OCI Logging is activated on virtual deployments and ingress gateways after you install a mesh. OCI Logging Service collects logs for later analysis. Service Mesh provides two types of logs: error logs and traffic logs. These logs might be used to generate log-based statistics or to debug 404 and 503 issues.

{
    "results": [
        {
            "data": {
                "datetime": "XXXXXXX",
                "logContent": {
                    "data": {
                        "message": "2022-02-11T17:58:54.435653464+00:00 stderr F I0311 17:58:54.752392       1 httplog.go:90] verb=\"GET\" URI=\"/openapi/v2\" latency=15.083521ms resp=304 UserAgent=\"\" srcIP=\"x.x.x.x:xxxx\": ",
                        "tailed_path": "/var/log/containers/packageserver-aaaa.log"
                    },
                    "id": "7acddd...",
                    "oracle": {
                        "compartmentid": "ocid1.compartment.oc1..aaaaaaaa...",
                        "ingestedtime": "2022-02-11T17:59:03.950Z",
                        "instanceid": "ocid1.instance.oc1.iad.aaaaa...",
                        "loggroupid": "ocid1.loggroup.oc1.iad.amaaaaaa...",
                        "logid": "ocid1.log.oc1.iad.amaaaa...",
                        "tenantid": "ocid1.tenancy.oc1..aaaa..."
                    },
                    "source": "oke-cqcs...",
                    "specversion": "1.0",
                    "subject": "/var/log/containers/packageserver-aaaa.log",
                    "time": "2022-02-11T17:58:54.881Z",
                    "type": "com.oraclecloud.logging.custom.inputsource"
                }
            }
        }
    ]
}
★ ★ ★ ★ ★ ★ ★
According to the excerpt on OCI Logging, which two types of logs does Service Mesh provide?

Data excerpt:
★ ★ ★ ★ ★ ★ ★
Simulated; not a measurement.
{"formula": "Ba2TiTe4", "space_group": "P2_1/m", "property": "spin–orbit splittings at the band edges", "method": {"name": "r²SCAN with spin–orbit coupling", "program": "dft", "known_error": "In our tests on 11 semiconductors with no atom heavier than tellurium, r²SCAN's split-off energies were typically 5% under the measured ones (in Carrier and Wei, arXiv:cond-mat/0403409), while its gaps are usually too narrow, and its spin splittings have had only one test against measurement (Sakano et al., arXiv:1205.3005)."}, "notes": ["The bands, and so the gap, were made self-consistent with spin–orbit coupling, with no atom moved.", "The crystal has an inversion, which with time reversal keeps every level twofold, so no band's spins are split.", "Coordinates of k are in the reciprocal axes of the conventional cell.", "The remaining notes are on the crystal's structure and ground state.", "The gap in r²SCAN+rVV10 is typically 20 to 30% too narrow, by our tests."], "values": {"r²SCAN_gap_without_the_coupling_eV": 1.44, "r²SCAN_gap_with_the_coupling_eV": 1.39, "valence_top_at": "near k = (0.44, 0, 0.21)", "conduction_bottom_at": "near k = (0.25, 0, 0.08)", "valence_spin_splitting_meV": 0, "valence_spin_splitting_coefficient_α_eV_Å": 0, "conduction_spin_splitting_meV": 0, "conduction_spin_splitting_coefficient_α_eV_Å": 0}, "structure": {"cell": {"a": 7.553, "b": 7.524, "c": 9.801, "beta": 108.8}, "sites": [["Ba", "2e", 0.2127, 0.25, 0.0433], ["Ba", "2e", 0.2809, 0.25, 0.5777], ["Ti", "2e", 0.7862, 0.25, 0.205], ["Te", "2e", 0.5793, 0.25, 0.3711], ["Te", "2e", 0.6183, 0.25, 0.9287], ["Te", "4f", 0.0209, 0.5102, 0.2729]], "relaxed_in": "r²SCAN+rVV10", "starting_structure": "a calculated one from the Alexandria database"}, "ground_state": {"method": "r²SCAN+rVV10", "program": "dft", "energy_above_hull_meV_per_atom": 36, "magnetic_order": "none"}, "notes_on_the_results": {"notes": ["Without the coupling, neither edge is a threefold level that lies clear of the other bands, so no split-off energy is given."]}, "run_times": {"this_property": ["r²SCAN single point, 2 runs (14 atoms): 16 s (3×3×3 k-mesh) and 33 s (72 k-points) on 4 vCPUs (AMD EPYC).", "r²SCAN single point with band energies, 3 runs (14 atoms, 3×3×3 k-mesh): from 11 s (bands at 30 k-points) to 17 s (bands at 56 k-points) on 16 vCPUs (AMD EPYC), summing to 41 s.", "r²SCAN+SOC single point with band energies (14 atoms, 3×3×3 k-mesh, with a search for the band edges over many further k-points): 29 s on 16 vCPUs (AMD EPYC).", "Together these used 22 vCPU-minutes."]}}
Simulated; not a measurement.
{"formula": "IrAs2", "space_group": "P2_1/c", "property": "orbital make-up of the electronic states", "method": {"name": "r²SCAN, with Löwdin's projections of the states", "program": "our DFT code", "known_error": "In our tests on 61 crystals, our DFT code and VASP agreed within 0.05 eV on a centre and 1 point on a share nine times in ten, but another choice of orbitals often changes a share by 10 to 60% of itself, and typically moves a centre by 0.1 eV, or by 0.3 for an early metal's d and 0.7 for a metal's p."}, "notes": ["Our DFT code projects the states on free atoms' orbitals, made orthogonal by Löwdin's method, and our own script averages over energy, so counts and shares are approximate.", "A shell's centre is the mean energy of the middle 80% of its filled states, over all its element's atoms, and its marks are the means around their 10% and 90% points. Its count includes its share of the bonds, so a formally empty shell has one too.", "Energies are from the valence-band top, and states are counted down to −12 eV, or −17 for As 4s and As 4p. A shell may have gaps between its marks, so its centre is a mean and needn't be a level. Weight in a distant band can pull a mark far out, and the centre too.", "The shares of the highest filled and the lowest empty state are means over any states that are degenerate with them. Those within 0.3 eV can differ, since a flatter band nearby can outweigh that state.", "The rest of the states lies in shells that aren't named, such as most elements' outer s, or in no orbital, as between the atoms. Most metals' empty p shells aren't projected on, so their neighbours' counts and shares take in part of that weight.", "These states are calculated without spin–orbit coupling, which would split Ir 5d."], "values": {"filled_shells": {"Ir 5d": {"electrons_per_atom": 7.9, "centre_eV": -3.14, "lower_mark_eV": -5.8, "upper_mark_eV": -1.3}, "As 4s": {"electrons_per_atom": 1.7, "centre_eV": -11.14, "lower_mark_eV": -13.2, "upper_mark_eV": -5.8}, "As 4p": {"electrons_per_atom": 3.4, "centre_eV": -3.67, "lower_mark_eV": -7.5, "upper_mark_eV": -0.8}}, "shares_within_0.3_eV_of_the_valence_band_top_percent": {"As 4p": 70, "Ir 5d": 21, "As 4s": 3, "the rest": 6}, "shares_within_0.3_eV_of_the_conduction_band_bottom_percent": {"Ir 5d": 48, "As 4p": 43, "As 4s": 5, "the rest": 4}, "shares_of_the_highest_filled_state_percent": {"As 4p": 59, "Ir 5d": 31, "As 4s": 3, "the rest": 7}, "shares_of_the_lowest_empty_state_percent": {"As 4p": 51, "Ir 5d": 43, "As 4s": 1, "the rest": 5}}, "structure": {"cell": {"a": 6.09, "b": 6.096, "c": 6.189, "beta": 112.88}, "sites": [["Ir", "4e", 0.2275, 0.0004, 0.2086], ["As", "4e", 0.1616, 0.1291, 0.8162], ["As", "4e", 0.3456, 0.6256, 0.1265]], "relaxed_in": "r²SCAN", "starting_structure": "a measured one from the Crystallography Open Database"}, "ground_state": {"method": "r²SCAN", "program": "our DFT code", "energy_above_hull_meV_per_atom": 0, "magnetic_order": "none"}, "notes_on_the_results": {"notes": ["The remaining notes are on the crystal's structure and ground state.", "At its size, the gap in r²SCAN is typically 20 to 40% too narrow, by our tests, and can be under half the real one."]}, "run_times": {"this_property": ["Our DFT code, r²SCAN single point with density of states (12 atoms, 5×5×5 k-mesh, 900-point k-mesh for the density of states): 33 s on 16 vCPUs (AMD EPYC)."]}}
★ ★ ★ ★ ★ ★ ★
Response area:
Error logs and traffic logs.